Business Structures

What is C Corporation?

The default US corporation, taxed as a separate entity at 21% federally with dividends taxed again at the shareholder level. Standard for VC-backed startups.

Last updated
Updated May 9, 2026
Reading time
4 min read

How it works

A C corporation is the default form of US corporation. "C" refers to Subchapter C of the Internal Revenue Code, the chapter governing default corporate taxation. Every state-formed corporation is a C-corp unless it affirmatively elects S-corp status — and many can't, because they fail S-eligibility.

The defining feature is double taxation:

  1. The corporation pays 21% federal corporate tax on its taxable income (per PwC US Corporate Taxes-on-Corporate-Income).
  2. The corporation distributes after-tax profits as dividends.
  3. Shareholders pay tax on those dividends — at qualified-dividend rates (0%, 15%, or 20% federal) for US individuals; at 30% withholding (often reduced by treaty to 5%, 10%, or 15%) for non-residents.

State CIT layers on top — typically 1% to 10% (per PwC US), with some states (Texas, Wyoming, South Dakota) having no CIT. A new corporate alternative minimum tax (CAMT) at 15% on book income applies to corporations with average annual financial-statement income over $1 billion (per PwC US).

The corporation files Form 1120 by 15 April (calendar-year filers), with extensions available via Form 7004.

Why non-residents often pick a C-corp over an LLC

For a non-resident, the trade-off vs. a US LLC tilts on three factors:

  1. No personal US filing. A non-resident shareholder of a C-corp doesn't file Form 1040-NR for the corporation's profits — the corporation files its own 1120, and the shareholder only deals with US tax on dividends actually paid (via FDAP withholding mechanics on W-8BEN).
  2. Predictable withholding. Dividend payments to the foreign shareholder are subject to 30% withholding at source (treaty-reduced), straight onto a 1042-S. Clean, mechanical, no ambiguity.
  3. VC and M&A standard. Almost every term sheet from a US VC fund requires Delaware C-corp status. International acquirers expect it.

The cost: 21% federal + state CIT on every dollar of profit, plus dividend withholding when distributed. For a profitable, fully-taxed business, that's usually 30%+ effective compared to a 0% or low-rate flow-through to a non-resident through an LLC structure.
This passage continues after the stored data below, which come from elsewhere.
# Predictions of a model fitted to DFT for known or invented materials

According to ML-r²SCAN, a-Ti–Mg–O–N (35.7 at.% Ti, 1.9 at.% Mg, 40.6 at.% O and 21.8 at.% N) (remark: a learned potential made the glass) has a static relative permittivity of 35.1.

According to ML-r²SCAN, a-Si–Hf–O–N (25.8 at.% Si, 12.1 at.% Hf, 34.8 at.% O and 27.3 at.% N) (remark: a learned potential made the glass) has a static relative permittivity of 10.2.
# Values estimated by a neural network (not calculations)

amorphous Zr51Si19N12H18 at 3.048 g/cm³ by ML-r2SCAN+rVV10 (remark: a learned potential made the glass) => formation energy -0.5 eV per atom
glassy 60.2Al2O3·25In2O3·14.8HfO2 by ML-r2SCAN+rVV10 (remark: a learned potential made the glass) => formation energy -2.9 eV per atom
glassy Nb65Ge5Se30 by ML-r2SCAN+rVV10 (remark: a learned potential made the glass) => formation energy -0.5 eV per atom
glassy 56MgO·44SiO2 by ML-r2SCAN+rVV10 (remark: a learned potential made the glass) => formation energy -3.0 eV per atom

ML-r²SCAN+U+rVV10 predicts that Na4Cr2Pb3Br12Cl4 [P1, #1] has a hole effective mass mh* of 4.8 m_0.

ML-r²SCAN+rVV10 gives LiBa2YTe5 [Cmc21] a hole effective mass mh* of 0.77 m_0.

ML-r²SCAN+rVV10 predicts that RbCa2InBr4 [P2/m, #10] has a hole effective mass mh* of 2.07 m_0.

ML-r²SCAN gives Cs2Be3AlNiMo10O28 [C2, #5] a hole effective mass mh* of 10.9 m_0.

ML-r²SCAN+rVV10 predicts that trifluoromethyl iodide [Cmce, #64] has a hole effective mass mh* of 2.57 m_0.

ML-r²SCAN predicts that BaSF6 [C2] has a hole effective mass mh* of 5.6 m_0.

ML-r²SCAN gives LiLa4AgO8 [Cmmm, #65] a hole effective mass mh* of 2.39 m_0.

ML-r²SCAN+rVV10 gives ZrSn2Se6 [C2/c] a hole effective mass mh* of 0.96 m_0.

ML-HSE06 with spin-orbit coupling where it matters, averaged at 300 K, over all directions gives Ra2ThO4 [Pbam] (carriers: holes) an average hole effective mass (HSE06) of 2.64 m_0.

ML-r²SCAN+U predicts that CuHgO2 [P4_12_12, #92] has a hole effective mass mh* of 3.8 m_0.

ML-r²SCAN+rVV10 gives CsNb3Tl3AtBr13 [P-1, #2] a hole effective mass mh* of 5.0 m_0.

ML-r²SCAN+rVV10 predicts that Se18H4F10N2O [P2_1/m, #11] has a hole effective mass mh* of 3.9 m_0.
{"formula": "film of La3Zr on HfO2, with 2 interfacial O atoms per nm²", "xc": "ML-r2SCAN meta-GGA", "remark": "a learned potential made the glass; this method failed a lab check", "effective metal work function [eV]": 3.30}
{"formula": "film of Os3Pt on ZrO2", "xc": "ML-r2SCAN meta-GGA", "remark": "a learned potential made the glass; this method failed a lab check", "effective metal work function [eV]": 4.66}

Neural-network predictions for possibly hypothetical materials.

According to ML-r2SCAN meta-GGA, Cs₃Rb₃Ni₂Sn₈ in Pmmn has an ion-clamped dielectric constant of 9.

At the ML-r²SCAN+rVV10 level, C₁₂H₁₄FeCl₄O₆ in P1̄ shows a modulus of elasticity in shear of 8 GPa.

According to ML-r²SCAN+rVV10, a (131)-oriented Y₆GaSe₂S₃ surface in C2/m has a workfunction of 2.8 eV.

At the ML-r2SCAN meta-GGA level, crystalline Ta₃TiN₄ in contact with a-Al₂O₃ (remark: a learned potential made the glass) shows a work of separation W_sep without relaxation of 1.0 J m-2.

At the ML-HSE06 hybrid DFT level, MgBe₆C₂N₂ in P6₃/mcm shows an estimated band-gap energy of 2.7 eV.

At the ML-r²SCAN with HSE06 band edges level, the point defect Si_Mg in magnesium silicon nitride (MgSiN₂) in Pna2₁ (remark: further charges may be stable) shows a (+/0) level relative to the valence band maximum of 3.9 eV.

At the ML-r2SCAN meta-GGA level, EuOs₄B₄ in P4₂/n shows a formation energy from the elements of -0.4 eV per atom.

According to ML-r²SCAN+rVV10 with HSE06 band edges, a Cr(110) contact to monolayer HfS₂ (remark: this method failed a lab check) has an n-type Schottky barrier of 0.5 eV.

Surrogate-model predictions (not first-principles results)

Within ML-HSE06 hybrid DFT, rhombohedral Ga₂SrOsO₆ (R3̄, rhombohedral) is found to have a predicted band gap of 1.79 eV.
Within ML-r²SCAN+U, triclinic AcV₂CrMoO₁₁ (P1̄, triclinic) is found to have a K_0 of 77 GPa.
Within ML-r2SCAN meta-GGA, orthorhombic Sr₃In₂GaSi₂ (Cmcm, orthorhombic) is found to have a plasma frequency of 2.59 eV.
Within ML-r2SCAN meta-GGA, non-crystalline Al₀.₆₈Si₀.₂₈Y₀.₀₄O₁.₆₄ (remark: a learned potential made the glass) is found to have an energy of formation of -3.09 eV atom⁻¹.
Within ML-r²SCAN+rVV10, triclinic C₂₈H₂₄CoN₄O₁₀ (P1̄, triclinic) is found to have a heat of formation of -0.33 eV atom⁻¹.
Within ML-r2SCAN meta-GGA, Er2FeCu3SiGe3 (I-42m) is found to have a heat of formation of -0.48 eV atom⁻¹.
ZnIn4Sb4Se (Imm2) was studied in ML-HSE06+D3, where its predicted band gap equals 0.43 eV.
Within an ML model of a dielectric-dependent hybrid+SOC, β-Al₁.₂₅In₀.₅Ga₀.₂₅O₃/β-(Al₀.₃₇₅Ga₀.₆₂₅)₂O₃, strained to β-AlGaO₃ (001) (remark: this method failed a lab check) is found to have a conduction band offset of β-Al₀.₇₅Ga₁.₂₅O₃ with respect to β-Al₁.₂₅In₀.₅Ga₀.₂₅O₃ of 0.32 eV.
# Approximate values from a learned model for known or invented materials

ML-r2SCAN+rVV10 predicts that Al₀.₅₂Hf₀.₃₂Sc₀.₁₆O₁.₆₆ glass (remark: a learned potential made the glass) has a density ρ of 5.71 g cm⁻³.
ML-r2SCAN+rVV10 predicts that S₀.₈₆Te₀.₁Al₀.₀₄ glass (remark: a learned potential made the glass) has a density ρ of 2.50 g cm⁻³.
ML-r2SCAN+rVV10 predicts that germanium calcium magnesium oxynitride glass (Ca/(Ge+Ca+Mg) = 0.19, Mg/(Ge+Ca+Mg) = 0.1, N/(N+O) = 0.19) (remark: a learned potential made the glass) has a density ρ of 4.18 g cm⁻³.
ML-r2SCAN+rVV10 gives Sn₀.₄Al₀.₃₄Ga₀.₁₃Si₀.₁₃O₁.₇₇ glass (remark: a learned potential made the glass) a density ρ of 4.90 g cm⁻³.
ML-r2SCAN+rVV10 predicts that silicon aluminum oxynitride glass (Al/(Si+Al) = 0.45, N/(N+O) = 0.24) (remark: a learned potential made the glass) has a density ρ of 2.81 g cm⁻³.
ML-r2SCAN+rVV10 gives amorphous Si47Zn37Co16 oxide (remark: a learned potential made the glass) a density ρ of 3.64 g cm⁻³.
ML-r2SCAN+rVV10 gives Nb₀.₅₇Al₀.₂₄La₀.₁₉O₂.₀₇ glass (remark: a learned potential made the glass) a density ρ of 4.71 g cm⁻³.
ML-r2SCAN+rVV10 predicts that Hf₀.₇₂Ti₀.₁₉Nb₀.₀₉O₂.₀₄ glass (remark: a learned potential made the glass) has a density ρ of 8.07 g cm⁻³.
ML-r2SCAN+rVV10 gives amorphous Al35Si33Ca23Ti9 oxide (remark: a learned potential made the glass) a density ρ of 2.83 g cm⁻³.
ML-r2SCAN+rVV10 gives amorphous Si87Ga10La3 oxynitride with 92% N (remark: a learned potential made the glass) a density ρ of 3.35 g cm⁻³.
ML-r2SCAN+rVV10 gives amorphous Nb90Al10 oxide (remark: a learned potential made the glass) a density ρ of 4.06 g cm⁻³.
ML-r2SCAN+rVV10 predicts that silicon barium lanthanum oxynitride glass (Ba/(Si+Ba+La) = 0.35, La/(Si+Ba+La) = 0.15, N/(N+O) = 0.55) (remark: a learned potential made the glass) has a density ρ of 4.64 g cm⁻³.
ML-r2SCAN+rVV10 gives Pb₀.₄Te₀.₂₉Bi₀.₂₂Ba₀.₀₉O₁.₄ glass (remark: a learned potential made the glass) a density ρ of 7.21 g cm⁻³.
ML-r2SCAN+rVV10 predicts that amorphous Al49Y29La22 oxide (remark: a learned potential made the glass) has a density ρ of 4.60 g cm⁻³.
ML-r2SCAN+rVV10 predicts that Si₀.₅₂B₀.₃Sr₀.₁₈O₁.₆₇ glass (remark: a learned potential made the glass) has a density ρ of 2.67 g cm⁻³.
ML-r2SCAN+rVV10 gives Ta₀.₇₁Zr₀.₂₄Si₀.₀₅O₂.₃₅ glass (remark: a learned potential made the glass) a density ρ of 6.90 g cm⁻³.
ML-r2SCAN+rVV10 gives amorphous Zr45Al40Ta15 oxide (remark: a learned potential made the glass) a density ρ of 5.26 g cm⁻³.
ML-r2SCAN+rVV10 predicts that Te₀.₆₁Se₀.₂Si₀.₁₁Sb₀.₀₈ glass (remark: a learned potential made the glass) has a density ρ of 5.08 g cm⁻³.
ML-r2SCAN+rVV10 gives Hf₀.₆₃Nb₀.₂₆Ti₀.₁₁O₂.₁₃ glass (remark: a learned potential made the glass) a density ρ of 7.50 g cm⁻³.
ML-r2SCAN+rVV10 gives amorphous Ge39As16Se45 (remark: a learned potential made the glass) a density ρ of 4.66 g cm⁻³.
ML-r2SCAN+rVV10 gives Se₀.₄₄Sn₀.₃₅Te₀.₂₁ glass (remark: a learned potential made the glass) a density ρ of 5.46 g cm⁻³.
ML-r2SCAN+rVV10 gives Ba₀.₅₄Se₀.₂₄Si₀.₂₂ glass (remark: a learned potential made the glass) a density ρ of 4.66 g cm⁻³.
ML-r2SCAN+rVV10 gives S₀.₅₈Sb₀.₄₂ glass (remark: a learned potential made the glass) a density ρ of 4.12 g cm⁻³.
ML-r2SCAN+rVV10 predicts that glassy Sn₀.₄₅Ag₀.₂₉Si₀.₂₆ (remark: a learned potential made the glass) has a density ρ of 6.43 g cm⁻³.
ML-r2SCAN+rVV10 predicts that P₀.₃₂Ge₀.₃Te₀.₂₃Si₀.₁₅ glass (remark: a learned potential made the glass) has a density ρ of 4.23 g cm⁻³.
ML-r2SCAN+rVV10 predicts that Ca₀.₅₃Zr₀.₂₈Nb₀.₁₉O₁.₅₆ glass (remark: a learned potential made the glass) has a density ρ of 4.13 g cm⁻³.
ML-r2SCAN+rVV10 predicts that As₀.₄₆Ge₀.₃₁Se₀.₂₃ glass (remark: a learned potential made the glass) has a density ρ of 4.81 g cm⁻³.
ML-r2SCAN+rVV10 gives Se₀.₅₁Sb₀.₂₅Ge₀.₂₄ glass (remark: a learned potential made the glass) a density ρ of 5.02 g cm⁻³.
ML-r2SCAN+rVV10 gives Zr₀.₇₇Ba₀.₂₃O₁.₇₇ glass (remark: a learned potential made the glass) a density ρ of 5.35 g cm⁻³.
ML-r2SCAN+rVV10 predicts that titanium gallium oxynitride glass (Ga/(Ti+Ga) = 0.33, N/(N+O) = 0.29) (remark: a learned potential made the glass) has a density ρ of 4.44 g cm⁻³.
ML-r2SCAN+rVV10 gives amorphous Si70Ni23Zr7 oxynitride with 47% N (remark: a learned potential made the glass) a density ρ of 3.34 g cm⁻³.
ML-r2SCAN+rVV10 predicts that silicon aluminum calcium oxynitride glass (Al/(Si+Al+Ca) = 0.3, Ca/(Si+Al+Ca) = 0.05, N/(N+O) = 0.48) (remark: a learned potential made the glass) has a density ρ of 2.88 g cm⁻³.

QSBS and other C-corp-only goodies

C-corp shareholders qualify for Qualified Small Business Stock (QSBS) treatment under §1202 — a meaningful federal capital-gains exclusion on stock held 5+ years, subject to per-issuer caps. QSBS is a US-shareholder benefit; non-residents don't access it unless they become US tax residents during the holding period.

Other C-corp-only items:

  • Net operating losses (NOLs) carry forward indefinitely (with annual usage limits).
  • R&D credit (§41).
  • §83(b) elections on restricted stock with much cleaner mechanics than LLC profits-interests.

Examples

  • YC startup with $2M seed round. Delaware C-corp from day one. Pays 21% federal + state CIT on net income (when profitable), retains earnings to fund growth. Founders' shares qualify for QSBS treatment if held 5+ years.
  • Brazilian founder's US e-commerce company. Forms a Delaware C-corp because his business has US warehousing, US employees, and a US trade or business that would otherwise produce ECI under an LLC structure. C-corp gives clean separation: corporation pays federal + state CIT on net; dividends to the founder are subject to 30% WHT at distribution. His personal US filing is zero.

Common mistakes

  • Picking C-corp by default for a one-person SaaS. Without a fundraising plan or VC-required structure, the double-tax math almost always loses to a single-member LLC.
  • Ignoring state CIT. Federal 21% headline tax masks the additional state layer — California 8.84%, New York 6.5%, Massachusetts 8% — non-trivial.
  • Holding C-corp stock without considering QSBS. Non-US founders who later become US-resident can plan their holding period around QSBS — but only if the corporation, the holding period, and the shareholder all qualify under §1202.
  • Treating dividends as the only distribution path. Buybacks (now subject to a 1% excise tax for public companies under the IRA), liquidating distributions, and stock-redemption mechanics all have different US tax outcomes from straight dividends.

Frequently asked questions

Why would a non-resident pick a C-corp over an LLC?

Cleaner withholding rules, no individual US filing, and access to QSBS and VC funding rounds.

What's the federal C-corp tax rate?

Flat 21% since the 2017 reform, plus state corporate tax on top.